Problem
List the three numerical counts of visas, applications and people given in the news text below about Ukrainian refugees and UK visas, and say what each one counts.

** Selected passage follows **

India, which is heavily reliant on Moscow for arms imports, has abstained in a series of votes in the United Nations on the issue.

In the UK, Johnson defended how quickly Ukrainians fleeing the conflict were being offered visas, as he was warned of the danger of refugee schemes turning into “Tinder for sex traffickers”.

Mr Johnson said it was important that “checks both ways” were being carried out before Ukrainian refugees could come to the UK, both to ensure those in need were who they said they were, and also that those offering help were fit to do so.

Appearing in front of the Commons Liaison Committee, Mr Johnson said there had already been cases of “people coming from that war zone who may not be entirely who they say they are” after it was revealed just 2,700 visas have been granted to people wanting to come to the UK under the Homes For Ukraine scheme despite applications reaching 28,300.

The UN refugee agency said four million people have now fled Ukraine since Russia launched its war on February 24.

Mr Johnson said: “What I wanted was a system that was as light touch as possible and would enable people to come here, but would enable us also to do checks.

“We are outside the Schengen system, we have the advantage of being able to clarify people’s status, (that) they’re bona fide – that’s not a bad thing if you want to have a programme that really works and commands confidence.”

Dame Diana Johnson, the Labour chair of the Home Affairs Committee, told Mr Johnson that some anti-slavery and refugee groups had warned that the Homes for Ukraine sponsorship “risked operating as Tinder for sex traffickers”.

He said: “I think that is one of the reasons why it is important to have as light touch as possible, but to have DBS checks and checks both ways to make sure we have a programme that is really working.”

** End of Selected passage **
** Given data follows **

Relaxed point defects in MgSb2Se4 (C2/m)

Each is one defect in a periodic cell, named by the atoms that it adds and removes. Nearby atoms may have rearranged, and its site needn't be the most stable one. Unless it was free, the lattice is the bulk crystal's, which may come from another functional.

Se in place of one Mg atom (Mg9Sb20Se41, charge +2), relaxed in r2SCAN+rVV10:
70
Lattice="-6.6583 9.9255 -0.0055 -6.6583 -9.9255 -0.0055 -6.5451 0 14.1513" pbc="T T T"
Mg -6.661 -5.958 -0.003
Mg -6.656 -1.988 0
Mg -13.316 0 -0.009
Mg -6.657 1.989 0.005
Mg -6.66 5.958 0.003
Se -4.836 -3.98 0.595
Se -11.487 -1.988 0.597
Se -4.849 -0.003 0.581
Se -11.487 1.986 0.596
Se -4.833 3.976 0.597
Sb -9.39 -3.978 1.848
Sb -2.724 -1.985 1.844
Sb -2.723 1.989 1.843
Sb -9.389 3.98 1.85
Sb -9.367 0.001 1.868
Se -7.631 -5.961 2.488
Se -7.611 -1.993 2.502
Se -14.285 0.001 2.462
Se -7.611 1.996 2.506
Se -7.632 5.964 2.494
Se -10.966 -1.991 4.529
Se -10.961 1.988 4.527
Se -11.03 -5.908 4.56
Se -4.274 -0.003 4.607
Se -11.039 5.904 4.55
Sb -12.692 -3.932 5.303
Sb -6.074 -2.013 5.321
Sb -12.628 0.003 5.254
Sb -6.069 2.03 5.329
Sb -12.685 3.934 5.297
Se -14.908 1.978 6.321
Se -8.242 7.914 6.317
Se -8.178 -3.935 6.364
Se -8.189 -0.001 6.393
Se -8.166 3.936 6.356
Mg -9.946 -5.915 7.058
Mg -9.95 -1.972 7.068
Se -3.296 -0.004 7.063
Mg -9.949 1.973 7.067
Mg -9.957 5.913 7.052
Se -11.708 0.001 7.746
Se -11.719 -3.939 7.771
Se -4.977 -1.97 7.806
Se -4.987 2.002 7.814
Se -11.707 3.939 7.765
Sb -7.213 -3.935 8.836
Sb -13.833 -2.021 8.794
Sb -13.828 2.001 8.798
Sb -7.204 3.931 8.828
Sb -7.265 -0.002 8.88
Se -15.624 0.002 9.518
Se -8.86 -5.903 9.564
Se -8.932 -1.987 9.604
Se -8.926 1.99 9.603
Se -8.867 5.908 9.556
Se -12.257 -1.993 11.647
Se -12.229 -5.967 11.662
Se -5.575 -0.001 11.684
Se -12.256 1.991 11.653
Se -12.231 5.963 11.667
Sb -10.482 -3.971 12.304
Sb -17.135 -1.985 12.309
Sb -10.499 -0.001 12.287
Sb -17.133 1.98 12.309
Sb -10.481 3.97 12.305
Se -15.022 -3.971 13.562
Se -8.371 -1.983 13.556
Se -15.007 0.003 13.58
Se -8.372 1.986 13.554
Se -15.02 3.977 13.565

Se in place of one Mg atom (Mg9Sb20Se41, charge -2), loosely relaxed in r2SCAN+rVV10:
70
Lattice="-6.6583 9.9255 -0.0055 -6.6583 -9.9255 -0.0055 -6.5451 0 14.1513" pbc="T T T"
Mg -6.61 -6.135 0.045
Mg -6.619 6.044 0.045
Mg -6.636 -2.042 0.129
Mg -6.631 1.938 0.123
Se -11.375 -2.005 0.583
Se -11.346 1.924 0.569
Se -4.897 -4.094 0.691
Se -4.863 -0.054 0.742
Se -4.909 4.002 0.694
Sb -9.469 -3.985 1.851
Sb -9.429 -0.054 1.879
Sb -9.462 3.886 1.857
Sb -2.709 -2.011 2.016
Sb -2.728 1.917 2.075
Se -14.262 -0.038 2.431
Se -7.627 -6.042 2.532
Se -7.612 5.954 2.535
Se -7.677 -2.059 2.561
Se -7.675 1.96 2.556
Se -11.062 -1.964 4.489
Se -11.065 2.045 4.472
Se -11.015 -5.919 4.561
Se -4.375 0.032 4.631
Se -11.023 5.996 4.557
Sb -12.775 0.032 5.234
Sb -12.708 -3.978 5.287
Sb -12.717 4.05 5.281
Sb -6.098 -1.908 5.409
Sb -6.093 1.973 5.412
Se -8.241 0.043 6.278
Se -8.235 -3.94 6.396
Se -14.867 -1.934 6.399
Se -14.871 2.016 6.401
Se -8.232 4.025 6.386
Mg -9.969 2.006 6.936
Mg -9.96 -1.923 6.972
Mg -9.962 -9.886 7.144
Mg -9.982 -5.943 7.083
Mg -9.986 6.027 7.073
Se -11.706 0.042 7.683
Se -11.709 4.042 7.743
Se -11.697 -3.956 7.752
Se -5.031 -1.948 7.815
Se -5.031 2.031 7.825
Sb -7.241 -3.892 8.848
Sb -13.777 -1.987 8.804
Sb -13.775 2.059 8.803
Sb -7.258 3.974 8.84
Sb -7.412 0.062 9.129
Se -9.097 -1.978 9.535
Se -9.138 2.072 9.489
Se -8.881 -5.922 9.597
Se -15.392 0.033 9.587
Se -8.893 6.003 9.589
Se -18.061 -0.049 11.108
Se -12.161 -6.087 11.72
Se -12.198 6.009 11.714
Se -12.233 -2.045 11.794
Se -6.955 0.219 11.806
Se -12.237 1.93 11.793
Sb -16.857 2.127 12.336
Sb -16.902 -2.224 12.353
Sb -10.395 -3.948 12.463
Sb -10.47 -0.074 12.469
Sb -10.417 3.828 12.468
Se -14.928 -4.108 13.636
Se -14.925 -0.042 13.646
Se -14.926 4.028 13.636
Se -8.537 -2.084 13.676
Se -8.58 2.023 13.717

Se in place of one Mg atom (Mg9Sb20Se41, charge +1, atomic moments summing to 0.7 μB), relaxed in r2SCAN+rVV10:
70
Lattice="-6.6583 9.9255 -0.0055 -6.6583 -9.9255 -0.0055 -6.5451 0 14.1513" pbc="T T T"
Mg -6.665 -5.957 0.012
Mg -0.006 0.001 -0.001
Mg -6.661 1.986 -0.003
Se -4.84 -3.971 0.592
Se -11.495 -1.99 0.58
Se -4.856 -0.005 0.583
Se -11.499 1.986 0.587
Se -4.848 3.975 0.582
Sb -9.398 -3.969 1.847
Sb -2.729 -1.993 1.849
Sb -9.383 0 1.849
Sb -9.396 3.974 1.842
Sb -2.734 1.982 1.851
Se -7.647 -5.965 2.497
Se -7.63 -1.988 2.481
Se -14.291 0.004 2.462
Se -7.629 1.992 2.488
Se -7.629 5.957 2.466
Se -10.955 -1.997 4.534
Se -10.972 1.986 4.54
Se -11.028 -5.927 4.557
Se -4.267 -0.023 4.639
Se -10.946 6.003 4.567
Sb -12.674 -3.943 5.311
Sb -12.632 0.017 5.281
Rh 6.429 4.144 31.013
Rh -3.056 6.407 31.041
Rh -0.224 6.404 31.048
Rh 2.402 6.428 31.038
Rh 5.087 6.444 31.014
Rh -5.656 6.481 31.04
Rh 1.021 8.806 31.049
H 2.391 8.021 31.992
Rh -1.64 7.247 32.869

A slab (HO48Rh92Si20, net moment 5.8 μB), relaxed in r2SCAN with the first 25 atoms held:
161
Lattice="9.4058 2.3273 0 -6.7184 6.982 0 0 0 39.36" pbc="T T F"
Si 6.759 2.801 15.211
Si -1.368 5.138 15.159
Si 3.538 5.823 15.162
Si 2.086 1.313 15.308
O 3.373 4.377 15.846
O -1.417 3.805 16.044
O 6.399 4.162 15.973
O -1.533 6.417 16.189
O -4.511 6.906 16.183
O 1.36 2.375 16.344
O -0.164 8.589 16.314
O 3.611 6.901 16.414
Rh -2.983 6.443 17.659
Rh 3.714 4.147 17.835
Rh -0.254 1.803 17.93
Rh 5.121 1.808 17.916
Rh 1.062 4.144 17.946
Rh 6.403 4.155 17.924
Rh -0.327 6.392 17.92
Rh 5.032 6.444 17.935
Rh -5.687 6.505 17.917
Rh 1.053 8.769 17.938
Rh 2.431 1.874 18.037
Rh -1.655 4.065 17.965
Rh 2.333 6.461 17.959
O -1.005 1.521 6.523
O 3.759 2.567 6.52
O -4.149 4.898 6.538
O 0.378 6.106 6.497
O 3.198 3.739 7.468
O -4.704 6.043 7.521
O -0.066 7.268 7.52
O -1.516 2.644 7.556
Si 0.857 6.034 8.04
Si -0.59 1.414 8.084
Si 4.126 2.559 8.096
Si -3.803 4.827 8.117
O 2.367 6.276 8.488
O 0.897 1.686 8.585
O 5.585 2.907 8.633
O -2.352 5.135 8.694
O 3.456 1.51 9.121
O 8.156 2.643 9.064
O 0.229 5.001 9.104
O 4.897 6.101 9.113
Si 1.97 1.363 9.741
Si 6.691 2.545 9.746
Si 3.393 5.959 9.689
Si -1.22 4.814 9.79
O 3.216 4.477 10.313
O -4.934 6.851 10.318
O -0.268 8.048 10.333
O -1.295 3.298 10.351
O 3.127 7.01 10.89
O 1.786 2.4 10.975
O 6.606 3.579 10.984
O -1.406 5.822 11.04
Si -5.676 6.041 11.51
Si -2.097 2.579 11.567
Si 2.479 3.736 11.559
Si -0.883 7.244 11.597
O -3.242 3.575 12.083
O 1.359 4.683 12.221
O 2.533 9.225 12.166
O -2.121 8.007 12.301
O 3.556 3.38 12.707
O -4.617 5.712 12.671
O 0.303 7.034 12.675
O -1.086 2.243 12.789
Si -3.703 4.544 13.283
Si -0.312 0.956 13.397
Si 4.353 2.174 13.424
Si 1.047 5.782 13.367
O 5.796 2.666 13.923
O 1.147 1.295 13.987
O -2.453 5.268 13.987
O 2.384 6.27 14.118
O 4.922 5.984 14.36
O 0.096 5.16 14.495
O 8.267 2.674 14.641
O 3.553 1.639 14.725
Rh 5.074 3.373 20.044
Rh 7.77 3.383 20.048
Rh 1.03 5.692 20.044
Rh 1.056 1.028 20.119
Rh 3.757 1.04 20.054
Rh -3.013 3.373 20.058
Rh -0.312 3.373 20.116
Rh 2.404 3.379 20.122
Rh -4.313 5.701 20.071
Rh -1.671 5.696 20.061
Rh 3.727 5.69 20.123
Rh -0.295 8.009 20.129
Rh 2.404 8.039 20.058
Rh -1.639 2.573 22.277
Rh 1.048 2.579 22.289
Rh 3.738 2.573 22.259
Rh 6.426 2.577 22.285
Rh 9.105 2.571 22.257
Rh -2.987 4.916 22.253
Rh -0.307 4.9 22.291
Rh 2.388 4.909 22.282
Rh 5.078 4.902 22.267
Rh -4.326 7.228 22.269
Rh -1.628 7.231 22.294
Rh 1.043 7.225 22.276
Rh 3.733 7.227 22.296
Rh -0.296 1.801 24.47
Rh 2.398 1.798 24.476
Rh 5.077 1.8 24.48
Rh -1.65 4.129 24.472
Rh 1.044 4.13 24.477
Rh 3.737 4.123 24.466
Rh 6.418 4.129 24.469
Rh -5.669 6.455 24.47
Rh -2.983 6.456 24.473
Rh -0.298 6.454 24.49
Rh 2.394 6.457 24.474
Rh 5.078 6.454 24.475
Rh 1.046 8.784 24.476
Rh 1.042 1.032 26.667
Rh 3.732 1.025 26.676
Rh -2.983 3.351 26.668
Rh -0.294 3.35 26.679
Rh 2.385 3.362 26.667
Rh 5.075 3.353 26.679
Rh 7.767 3.357 26.671
Rh -4.329 5.679 26.679
Rh -1.635 5.679 26.683
Rh 1.048 5.687 26.675
Rh 3.736 5.681 26.687
Rh -0.292 8.014 26.696
Rh 2.396 8.016 26.666
Rh 9.103 2.579 28.85
Rh 2.394 4.905 28.849
Rh -1.643 2.588 28.859
Rh 1.057 2.575 28.856
Rh 3.737 2.575 28.857
Rh 6.418 2.582 28.867
Rh -2.982 4.907 28.854
Rh -0.298 4.909 28.863
Rh 5.08 4.905 28.862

** End of Given data **

Response area
- 2,700: visas granted to people wanting to come to the UK under the Homes For Ukraine scheme
- 28,300: applications reached under the scheme
- Four million: people who have fled Ukraine since Russia launched its war on February 24, according to the UN refugee agency